The phone is a real beauty, a remarkable chunk of industrial design that’s simultaneously refreshing and functional.
It will be the most well-rounded and best looking Windows Phone you can buy.
But it doesn’t really matter for one looming reason: Windows Phone still has a huge shortage of apps.
Time and time again I’ve contemplated making the move to Windows Phone, especially after using the new Mango operating system for one week. It makes iOS, which hasn’t changed much visually in the past four years, look drab in comparison.
But on Windows Phone, there’s no Spotify app, and there’s no Twitter app as good as Tweetbot. There’s no subway app as good as iTrans NYC, and there’s no selection of games as good as on the iPhone.
In fact, Spotify just announced a new app it’s working on for Blackberry, a platform that’s clearly heading downhill.
And for goodness’ sake, Microsoft’s brilliant photo-stitching iPhone app called Photosynth isn’t even available on Windows Phone.
There’s a reason the Windows Phone Marketplace is limited. If you’re a developer, where’s the incentive to completely re-design your app inside the Metro UI guidelines to reach a meager 5% or less of users?

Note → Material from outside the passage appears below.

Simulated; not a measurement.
{"formula": "Ba6PoO8", "space_group": "Fm-3m", "property": "effective masses", "method": {"name": "r²SCAN without spin–orbit coupling or phonons, as the bare bands' conductivity masses, averaged over each edge's carriers at 300 K", "program": "The DFT code and BoltzTraP2 26.3.1", "known_error": "In our tests against HSE06 with spin–orbit coupling, r²SCAN's mean masses were 8% off for the electrons of 12 semiconductors and 13% off for the holes of nine, which were mostly too light."}, "notes": ["The distance to the next band is the least at one k-point, among the states within 0.1 eV of the edge.", "Spin–orbit coupling on its heavy atoms can change the masses markedly.", "The remaining notes are on the crystal's structure and ground state.", "Nearly all the compounds of Po from which the hull is built are copies of like elements' compounds, so a missing competing phase is likelier than usual."], "caution": "The crystal's structure or ground state is in some doubt; see the notes after the results.", "structure": {"cell": {"a": 10.892}, "sites": [["Ba", "24d", 0, 0.25, 0.25], ["Po", "4a", 0, 0, 0], ["O", "8c", 0.25, 0.25, 0.25], ["O", "24e", 0.2111, 0, 0]], "relaxed_in": "r²SCAN", "starting_structure": "a guess, made by putting other elements into another crystal's structure, with its cell estimated from like compounds, by learned potentials and a fit to DFT's volumes"}, "values": {"electron_mass_mₑ": 0.73, "electron_density_of_states_mass_mₑ": 1.7, "effective_density_of_conduction_states_at_300_K_per_cm3": 5.4e+19, "conduction_bottom_at": "Γ", "distance_to_the_next_conduction_band_eV": 0.0, "hole_mass_mₑ": 2.1, "hole_density_of_states_mass_mₑ": 8.5, "effective_density_of_valence_states_at_300_K_per_cm3": 6.2e+20, "valence_top_at": "X", "distance_to_the_next_valence_band_eV": 0.76}, "ground_state": {"method": "r²SCAN", "program": "dft", "energy_above_hull_meV_per_atom": 7, "magnetic_order": "none"}, "notes_on_the_results": {"notes": ["Three bands meet at the conduction bottom, to within 5 meV.", "The remaining notes are on the crystal's structure and ground state.", "Spin–orbit coupling narrows the gap in r²SCAN little, if at all. In our tests on such compounds of Pb, Bi or Po, that gap was typically 20 to 30% narrower than HSE06's, which may itself be too wide."]}, "run_times": {"this_property": ["r²SCAN single point with band energies, 3 runs (15 atoms, 3×3×3 k-mesh): from 4 s (bands at 1 k-point) to 14 s (bands at 16 k-points) on 4 vCPUs, summing to 31 s.", "r²SCAN single point with band energies, 4 runs (15 atoms, 3×3×3 k-mesh): from 15 s (bands at 96 k-points) to 44 s (bands at 320 k-points) on 16 vCPUs, summing to 1.7 min.", "BoltzTraP2, band interpolation and Boltzmann transport (15 atoms, 4 bands, 313 irreducible k-points): 6 s on 4 vCPUs (AMD EPYC).", "Together these used 30 vCPU-minutes."]}}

If you build an app for Android or iPhone, you know you’re going to reach tens of millions of users. Building an app for Windows Phone is not yet a good investment for developers, just like it wasn’t for WebOS apps on the Pre or TouchPad.
If Microsoft really wants to break into the smartphone game, it needs to spend some serious time courting developers. If you’ve been paying attention, you’ll notice Apple loves to feature third party apps in commercials, marketing materials, and product launches.

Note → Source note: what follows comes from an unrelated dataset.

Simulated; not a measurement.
{"formula": "Sr6Zn2N", "space_group": "P2_1/c", "property": "surface energy and work function", "of": {"face": "(0 1 0)", "termination": "Sr, with Sr at 0.37 Å and Zn at 1.05 Å beneath it as cut"}, "method": {"name": "r²SCAN on a slab", "program": "dft", "known_error": "In our r²SCAN tests on four faces of Fe and Ni, work functions were 0.25 to 1.0 eV too low, and Fe's mean surface energy matched measurement; other magnets' are untested."}, "notes": ["The slab was started in the crystal's magnetic order, and no other was tried at the face.", "The surface stress is rough: in our test on one face of a metal, it went from 0.8 to 1.9 N/m with the mesh and the thickness.", "The cut breaks 7.6 Sr–Zn (3.29 to 3.51 Å) and 2.5 Sr–N (2.64 Å) bonds per nm², for the two new faces together.", "The slab is bare and stoichiometric. A learned potential (PET-OMat) chose its cut and starting positions, from which r²SCAN relaxed it. A reconstruction may have been missed, and no other thickness was tried.", "The remaining notes are on the crystal's structure and ground state.", "r²SCAN can give a metal moments that are too large, or that the real one lacks, and can choose the wrong order."], "caution": "Some of these results are doubtful; see the notes after them.", "structure": {"cell": {"a": 7.446, "b": 8.021, "c": 12.722, "beta": 123.44}, "sites": [["Sr", "4e", 0.1251, 0.0259, 0.2331], ["Sr", "4e", 0.2158, 0.718, 0.0523], ["Sr", "4e", 0.3388, 0.1724, 0.0499], ["Zn", "4e", 0.2848, 0.087, 0.7502], ["N", "2a", 0, 0, 0]], "relaxed_in": "r²SCAN", "starting_structure": "a calculated one from the Alexandria database", "slab": {"atoms": 72, "thickness_A": 16.0, "surface_cell": {"a": 12.72, "b": 13.22, "gamma": 70.0}}}, "values": {"surface_energy_J_per_m2": 0.46, "work_function_eV": 2.48, "tensile_surface_stress_averaged_over_directions_N_per_m": 0.5, "outer_atoms_move_out_from_slab_middle_A": {"Sr": -0.43}}, "ground_state": {"method": "r²SCAN", "program": "dft", "energy_above_hull_meV_per_atom": 14, "magnetic_order": "antiferromagnetic"}, "notes_on_the_results": {"notes": ["Relaxing moves Zn atoms by up to 1.4 Å, so the values are of a face that has rearranged, and may no longer end as it was cut.", "Another cut of this face gives 0.6 J/m²."]}, "run_times": {"this_property": ["The learned potential PET-OMat, first guess at the structure, which DFT may not use (36 atoms): 12 s on 4 vCPUs (AMD EPYC).", "The learned potential PET-OMat, screening and relaxations of candidate slabs, 4 runs: from 72 s (at most 96 atoms, 1 face) to 4.9 min (at most 96 atoms, 8 faces) on 16 vCPUs (AMD EPYC), summing to 12 min.", "r²SCAN relaxation in a fixed cell, 6 runs (spin-polarised, cell with vacuum): from 3.5 min to 33 min (both of those: 36 atoms, 15 k-points, 5 steps) on 16 vCPUs, summing to 81 min.", "r²SCAN single point, 7 runs (36 atoms, spin-polarised): from 3.3 min to 21 min (both of those: 28 k-points, cell with vacuum) on 16 vCPUs, summing to 55 min.", "r²SCAN single point, 2 runs (72 atoms, 25 k-points, spin-polarised, cell with vacuum): 10 min each on 32 vCPUs.", "Together these used 51 vCPU-hours.", "These runs were for 6 cuts of its faces together."]}}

And I’ll give credit where credit is due. Nokia and Microsoft are throwing thousands of free phones at developers, but they need to try harder. Nokia plans the biggest marketing push it’s ever run for its Windows Phone line, and it needs to work.

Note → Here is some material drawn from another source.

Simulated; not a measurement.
{"formula": "Sc3FeIn3Ge2", "space_group": "P-62m", "property": "magnetic ground state among collinear orders", "method": {"name": "r²SCAN", "program": "dft", "known_error": "On metals of V to Ni other than oxides and halides in our tests, it told rightly whether a magnet has a net moment or is an antiferromagnet in 82 of 96, made strong magnets' net moments 14% too large on average, and gave moments to 13 of 22 that have no magnetic order. Its competing phases and elements may have used any of our builds. Put on one zero, their energies agreed within 0.13 meV per atom in nine of ten, but about one magnetic run in fifty ended in another state."}, "notes": ["The moments are spins alone, and a site's is that within a sphere whose radius is about 0.4 of its atom's shortest bond.", "r²SCAN puts the magnetic metals Cr, Fe and Co too low in energy beside many of their compounds, so one that has been made can seem unstable, most of all where that element is among its competing phases.", "Plain r²SCAN's moments in the antiferromagnetic metals that we tested were about right where the measured ones are large, but 1 to 2 μB too high where those are about 2 μB or less. Plain r²SCAN also gives moments, small or large, to many metals that have no magnetic order."], "caution": "Some of these results are doubtful; see the notes after them.", "structure": {"cell": {"a": 7.116, "c": 4.03}, "sites": [["Sc", "3f", 0.4012, 0, 0], ["Fe", "1a", 0, 0, 0], ["In", "3g", 0.7529, 0, 0.5], ["Ge", "2d", "1/3", "2/3", 0.5]], "relaxed_in": "r²SCAN", "starting_structure": "a calculated one from the Alexandria database"}, "values": {"magnetic_order": "antiferromagnetic", "kind_of_order_is_decided_in_this_method": true, "net_moment_μB_per_formula_unit": 0.0, "site_moments_μB": {"Sc": [0.17, -0.17, 0.15, -0.15], "Fe": [2.2, -2.2]}, "list_of_orders": [{"order": "the ground state's order (spins opposed in all of the Fe–Fe pairs at 4.02 Å and 2/3 at 7.12 Å)", "energy_meV_per_magnetic_atom": -93}, {"order": "spins opposed in all of the Fe–Fe pairs at 4.02 Å and none at 7.12 Å", "energy_meV_per_magnetic_atom": -90}, {"order": "parallel spins", "energy_meV_per_magnetic_atom": 0}, {"order": "spins opposed in none of the Fe–Fe pairs at 4.02 Å and 2/3 at 7.12 Å", "energy_meV_per_magnetic_atom": 22}]}, "ground_state": {"method": "r²SCAN", "program": "dft", "energy_above_hull_meV_per_atom": 117}, "notes_on_the_results": {"notes": ["By their coarse meshes of k-points, the list's energies can be several meV off.", "Spins are opposed in all of the Fe–Fe pairs at 4.03 Å. The spins form alternating (101) layers, 3.4 Å apart.", "This is the lowest state found from nine collinear starts. The list's distances and energies, per Fe, are from rougher runs with fewer k-points, on the structure relaxed from parallel spins. With the two compared states relaxed and with the full k-points, this state lies 97 meV per Fe below parallel spins. The list leaves out the state without moments, which lies at +177."]}}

Nokia did unveil Nokia Drive, a GPS turn by turn navigation app for Windows Phone yesterday, and this is a good start.
Android has its own native turn by turn navigation system, and some people consider this a “killer” reason for owning an Android device. iPhone still doesn’t have a native turn by turn navigation app.
Another great start is Evernote’s app for Windows Phone, which takes advantage of the operating system’s strength to let you “pin” things like specific notes to your home screen. The Evernote app app is better on Windows Phone than on Android or iPhone.
We’re at the point where Android, Windows Phone, and iOS are functionally very similar. The hardware is there on every operating system, and the Lumia 800 is one of the sleekest phones there is.
Android and iOS even look a whole lot alike these days. There are few killer apps for any of these operating systems that will convince people to switch, but the experiences are good enough to convince people to stay.
Until my favourite apps are on Windows Phone, there’s no way I’m switching from the iPhone. Because when I spend most of the day using apps, the apps are what makes the platform, not the Kevlar backing, laffy taffy bezel, or Retina display.